Israel lacrosse team falls after making quarterfinal of world championship

Israel lacrosse team falls after making quarterfinal of world championship

Local association head believes game can become national sport — given focus on strategy, not size

Israel's national lacrosse team (Courtesy Federation of International Lacrosse)
Israel's national lacrosse team (Courtesy Federation of International Lacrosse)

Israel suffered its first loss at the World Lacrosse Championships on Wednesday night in the coastal town of Netanya, missing out on a chance to make it to the final four of the tourney after falling to Australia 9-6.

The team, ranked seventh in the world, will compete for fifth place in the championship after losing in the quarterfinal round in front of a hometown crowd.

It’s a huge leap for a team that did not exist just a few years ago, with Israel becoming the first non-English speaking country to ever host the quadrennial tournament.

The tournament, which takes place every four years, is normally played in the US, Canada, Australia or England. It’s being hosted in Israel this year due to the fast growth of lacrosse in the country, said David Lasday, chief operating officer of the Israel Lacrosse Association. And it’s the largest championships ever.

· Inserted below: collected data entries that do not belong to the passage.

a mean-field microkinetic model on optB88-vdW//rev-vdW-DF2 (worse than guessing on published processes) predicts that Ni(CO)4/SiH4/H2 thermal ALD of NiSi (dosed in that order) on Ni/Si-terminated NiSi(111) (doses: 10 Pa for 2 s then 100 Pa for 10 s then 100 Pa for 10 s, with 5 s purges) (remark: this model missed its lab check; growth from the precursor alone may be false; the model has no sink for the precursor's carbon, so any that stays limits growth; no growth of NiSi, with solid C favoured; that may be false, as this functional puts deposition too far uphill; not yet steady) has a net Ni loading per cycle at T = 100 °C of 0.00 atoms/nm² and a net Si loading per cycle at T = 100 °C of 0.038 atoms/nm².

a mean-field microkinetic model on r²SCAN+rVV10//rev-vdW-DF2 (worse than guessing on published processes) gives NiSi2 thermal ALD with alternating Ni(CO)4 and SiH3N(CH3)2 pulses, Ni(CO)4 first, on Si-terminated NiSi2(111) (doses: 10 Pa for 2 s then 100 Pa for 10 s, with 5 s purges) (remark: this model missed its lab check; growth from the precursor alone may be false; the model has no sink for the precursor's carbon, so any that stays limits growth; self-limited growth, with solid SiO2 favoured) a net Ni loading per cycle at T = 200 °C of 0.21 atoms/nm² and a net Si loading per cycle at T = 200 °C of 0.43 atoms/nm².

a mean-field microkinetic model on optB88-vdW//rev-vdW-DF2 (worse than guessing on published processes) predicts that the Ni-terminated Ni2Si(100) surface (δ phase, cell edges b < a < c) dosed with Ni(CH2CHCH2)2 and then Si3H8 during thermal ALD of Ni2Si (doses: 10 Pa for 2 s then 100 Pa for 10 s, with 5 s purges) (remark: this model missed its lab check; growth from the precursor alone may be false; the precursor already loosens a ligand as it lands; the model has no sink for the precursor's carbon, so any that stays limits growth; saturation is unsure, as dense layers rebuild the surface; unlimited, CVD-like growth from an endless supply of gas, off the film's composition, with solid C favoured; the amount may depend on the film's assumed reach) has a net Ni loading per cycle at T = 300 °C of 1400 atoms/nm² and a net Si loading per cycle at T = 300 °C of 2800 atoms/nm².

Simulation summary

1. La-substituted wurtzite GaN (33.3% cation-site substitution), film orientation (0001), +3% biaxial strain, single quasi-random Ga32La16N48 supercell, mono-domain: LDA (remark: not checked against measurements) piezoelectric stress coefficient e33 1.31 C/m², piezoelectric stress coefficient e31 -0.81 C/m², piezoelectric stress coefficient e15 -0.52 C/m², effective thin-film piezoelectric coefficient e31,f -1.43 C/m²
2. TiN(111), with a full layer of O in the places of the next N, and H on one O in three, Al atom (bonded to 3 C, and to O of the surface) of intact adsorbed AlEt3, coverage 1.08 per nm²: PBEsol ΔSCF on r2SCAN+rVV10 geometries (remark: its lab check passed, but had no case like this; an idealized termination; its calibration, in a metal, may not carry over) Al 2p3/2 binding energy (referenced to the Fermi level, calibrated to one measured line) 72.50 eV
3. CCHCHCHC* dissociation to CCHCHCC* and H* on the Al/Ni-terminated NiAl(110) surface at a preadsorbed O coverage of 8.5 nm⁻², 0.94 nm² surface supercell: RPBE//rev-vdW-DF2 (remark: the layer rearranges into a higher form than its reference, and a lower one may exist; the surface itself rearranges) forward barrier E_a,fwd, referenced to the adsorbed reactant 2.79 eV, reverse reaction barrier with respect to separately adsorbed products 1.20 eV
4. gaseous pyrazine: CCSD(T)//ωB97X-D3(BJ) (remark: not checked against measurements; more diffuse functions might bind the anion more; the ion is at best metastable) vertical detachment energy of the anion 0.03 eV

Simulation summary

Crystal; Space group; Method; Result
C₁₂H₁₂O₆P₂Pb; C2/c; r2SCAN+rVV10; "electron effective mass along b 4.1 m_0; electron effective mass in a direction tilted 2 degrees from the perpendicular to the ab plane 13 m_0; conduction-band effective mass at 2° from the a axis 38 m_0"
Bi₄PtRh₃; P2/m; DFT-r2SCAN; "real part of the dielectric constant at a wavelength of 633 nm -8.5; imaginary dielectric function ε_2(633 nm) 15"
Rb2VBr4Cl2; I4/mmm; DFT-HSE06; largest absolute integrated magnetization in any V atomic sphere 0.96 μ_B
Co₅Pt; Amm2; DFT-r2SCAN; net spin moment 1.60 μB/atom
Cl₆Sn₂Tl; C2/m; r2SCAN+rVV10; "reflectance trough wavelength 460 nm; reflectance R(λ_dip) 9 %"
KO₃PtSr; C2/m; DFT-HSE06; "largest absolute integrated magnetization in any Pt atomic sphere 0.42 μ_B; largest absolute integrated magnetization in any O atomic sphere 0.26 μ_B"
Hf₂InNSc; P4/mmm; DFT-r2SCAN; "plasma energy ħω_p 3.82 eV; root-mean-square Fermi velocity 3.96 ×10⁵ m/s; ρλ 13.9 ×10⁻¹⁶ Ω m²; minimum plasma energy ħω_p 3.58 eV; maximum Drude plasma frequency 4.24 eV; electrical resistivity times electron mean free path (ρ·λ) for transport along the best axis 11.6 ×10⁻¹⁶ Ω m²"
Br₆KNaU; P3̄1c; r2SCAN+U; m_n* parallel to the (001) plane 29 m_0
Bi3Mn2O7; Cm; r2SCAN+U; "average Bader volume of Bi 20.3 Å³; average Bader volume of Mn 9.1 Å³; average Bader volume of O 13.1 Å³"
MnNpO₆Sr₂; P2₁/c; DFT-HSE06; "largest absolute integrated magnetization in any Mn atomic sphere 4.13 μ_B; largest absolute integrated magnetization in any Np atomic sphere 1.28 μ_B"
AuCu₄Y₅; P4/mmm; DFT-r2SCAN; E_f -0.36 eV per atom
AlCa₃Mg₂; Cmmm; DFT-r2SCAN; "unscreened plasma energy of the conduction electrons 4.01 eV; smallest principal value of unscreened ħω_p 3.80 eV; lowest plasmon excitation energy 10.54 eV; plasmonic FOM (−Re ε/Im ε) at 633 nm 0.48; total solar absorptance of an opaque surface 33 %; visible light transmittance of a 10 nm film 36 %"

| crystal | case | functional | remark | Gibbs energy of activation at 25 °C taken as the largest increase from the reactants or any preceding minimum [kJ/mol] | decadic logarithm of the Eyring–Polanyi rate per bond in s⁻¹ at 25 °C with etchant at 1 mol dm⁻³ |
|---|---|---|---|---|---|
| Si-Si bond scission by OH⁻(aq) across the SiH-Si dimer of the H-passivated Si9 cage cut from Si(100) to model silicon | 3 additional explicit water molecules, 1 M etchant, associative mechanism | PBE0-D3(BJ)/SMD//B3LYP-D4 | this method missed its lab check | 52.9 | 3.5 |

Q: What does LAK on r2SCAN geometries give for an O atom (bonded to 3 In at 2.09 to 2.17 Å) in low-density a-InGaZnO$_{4}$ model with ρ = 5.53 g·cm⁻³ (defect-free, melt-quenched sample 1) (remark: such values missed their lab check; a learned potential made the glass)?
A: The quadrupole coupling C_Q of ¹⁷O is 5.41 MHz.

r²SCAN gives Hf(Si) in beta-N4Si3 a dNN(Hf–N) at q = 0 of 1.98 Å, a displacement of Hf from the lattice site in charge state 0 of 0.15 Å, a dNN(Hf–N) at q = -1 of 2.00 Å, a displacement of Hf from the lattice site in charge state -1 of 0.31 Å, a dNN(Hf–N) at q = -2 of 2.00 Å and a displacement of Hf from the lattice site in charge state -2 of 0.32 Å. DD-RSH-CAM predicts that Hf(Al) in ordered In0.125Al0.875N (Cm) (an ordered alloy, on the 4b site with 4 N neighbours at a mean 1.89 Å) has a dNN(Hf–N) at q = +1 of 2.01 Å, a displacement of Hf from the lattice site in charge state +1 of 0.04 Å, a dNN(Hf–N) at q = 0 of 2.03 Å and a displacement of Hf from the lattice site in charge state 0 of 0.13 Å. DD-RSH-CAM gives Hf(Ta) in orthorhombic N5Ta3 (on the 4c site with 6 N neighbours at a mean 2.08 Å) a dNN(Hf–N) at q = +3 of 2.09 Å, a displacement of Hf from the lattice site in charge state +3 of 0.16 Å, a dNN(Hf–N) at q = -1 of 2.12 Å and a displacement of Hf from the lattice site in charge state -1 of 0.01 Å. r²SCAN gives Hf on Al's site in wurtzite AlN (P63mc) (remark: this charge state isn't settled) a dNN(Hf–N) at q = 0 of 2.03 Å and a displacement of Hf from the lattice site in charge state 0 of 0.21 Å. HSE gives Hf on Y's site in YAl3N4 (Cm) (an ordered alloy) a dNN(Hf–N) at q = +1 of 1.99 Å and a displacement of Hf from the lattice site in charge state +1 of 0.01 Å.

Calculated properties

With r²SCAN, we obtain for MgNbB4 (0001) (space group P6/mmm) a surface energy γ of 1.83 J/m^2.

Calculations on W2ReC3 (11-21) (space group P-62c) with PBEsol yield a surface energy γ of 3.92 J/m^2.

Calculations on ordered Ta1.5Nb1.5VIr4Ge4 (0 1 4) (space group Pmm2) with r²SCAN (remark: may be polar) yield a surface energy γ of 2.12 J/m^2.

With r2SCAN+rVV10, we obtain for Sc2BiTe (10-11) (space group P-6m2) a surface energy γ of 1.04 J/m^2.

Task: estimate the GGA-PBEsol result for L12 FePd3 (spins alternating (111) planes).
Answer: net spin moment 0.0 μB/atom
As measured, FePd3 (Cu3Au type, Pm-3m) has a saturation moment per atom of 1.1 μB (polycrystal, atomically ordered, extrapolated to 0 K, magnetisation).

Task: estimate the GGA-PBEsol result for cubic Pb2AlNbO6 (Fm-3m) (remark: doubtful: two programs disagree under PBEsol).
Answer: min. optical phonon freq. at Γ (imag. as negative) 17.83 1/cm

Task: estimate the HSE12s result for orthorhombic red lead (Pbam).
Answer: me* 0.47 m_e

Q: What does r²SCAN give for tetragonal strontium orthogermanate (I4/mmm)?
A: The bulk modulus B0 is 133 GPa.

Q: What does TASK give for Mg3BN3 (P4/mmm) (-2% biaxial strain in the (001) plane)?
A: The threshold energy for strong absorption (10 per micrometer) is 4.534 eV, the power reflection coefficient at 589 nm is 12.12 %, the optical constant n at 589 nm is 2.060, the optical constant k at λ = 589 nm is 0.114, the optical constant n at 193 nm is 2.161 and the optical constant k at λ = 193 nm is 0.330.

Task: estimate the vdW-DF-C09 result for MgCd4SSe4 (R3m).
Answer: harmonic average of the effective mass of holes over crystal directions 0.265 m_e

Task: estimate the WC result for tetragonal ZnMnGe (P4/nmm) (on the lattice of MgMnGe).
Answer: net spin moment 0.7 μB/atom

Q: What does MACE-MPA-0 (machine-learned potential) give for tetragonal Sn3FeNi12 (P4/mmm)?
A: The formation energy is -0.2 eV/atom.

Q: What does HISS+SOC give for orthorhombic Y4Pt3Ga (Pmm2) (-2% biaxial strain in the (001) plane)?
A: The volume is 22 Å3/atom.

Task: estimate the GGA-PBEsol result for rhombohedral Ge2Si9C5 (R3m).
Answer: volume 14 Å3/atom

Q: What does r²SCAN give for Y3Co7Ni2 (R-3m) (remark: doubtful)?
A: The formation energy is -0.2 eV/atom.

Task: estimate the HSE result for trigonal RbCrS2O8 (P-3) (+2.4% shear strain between [0001] and [1-100]) (remark: doubtful).
Answer: me* 7.32 m_e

{"compound": "Al4PAsSb2", "space_group": "Cm", "system": "(010) surface, 8.3 Å film", "method": "PBEsol", "conduction band minimum below the vacuum level [eV]": 4.31}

On Tuesday, Israel walloped Ireland 16-4 to make the quarterfinals, having squeaked past the Philippines 11-8 in a tense game the previous day.

It will face either Japan or Scotland on Thursday in a battle for fifth place.

Thrilled Israeli lacrosse players at Monday’s winning game (Courtesy Federation of International Lacrosse)

The game of lacrosse came to Israel in 2010 when New York native Scott Neiss visited Israel and began creating a professional team.

“There are 46 teams [in the world] now, so to be seventh among 46 is pretty impressive,” said Lasday.

Coach William Beroza, an American Jewish player in the US Lacrosse Hall of Fame who helped found the Israel Lacrosse Association, said the team is still seeking to improve.

“The level of competition between the first six teams is a lot higher than in the next six teams,” said Beroza, “and we think we are approaching that level of competition.”

A major component of the team’s success is support from Jewish American lacrosse players, said Lasday.

“Those players coming over have been crucial to the development of lacrosse in Israel,” he said.

Members of Israel’s national lacrosse team (Courtesy Federation of International Lacrosse)

Ori Bar David is the only Israeli-born player on the Israeli national team, and the rest are American-born, said Beroza. There is, however, a generation of Israeli players who will soon end up on the national team, he predicted. There was only a handful of lacrosse players in the country when it was started in 2011, he noted, and now there are several thousand.

The July 11-21 tournament will help further that goal by promoting youth development, said Lasday. For that reason, the games are being played in Netanya, the city with one of the strongest youth lacrosse programs, he said.

Lasday believes lacrosse can become the national sport of Israel.

“It is a sport our nation can improve at very quickly.” he said. “It is more of a strategy game and not about how big you are. That is something Israel is very good at.”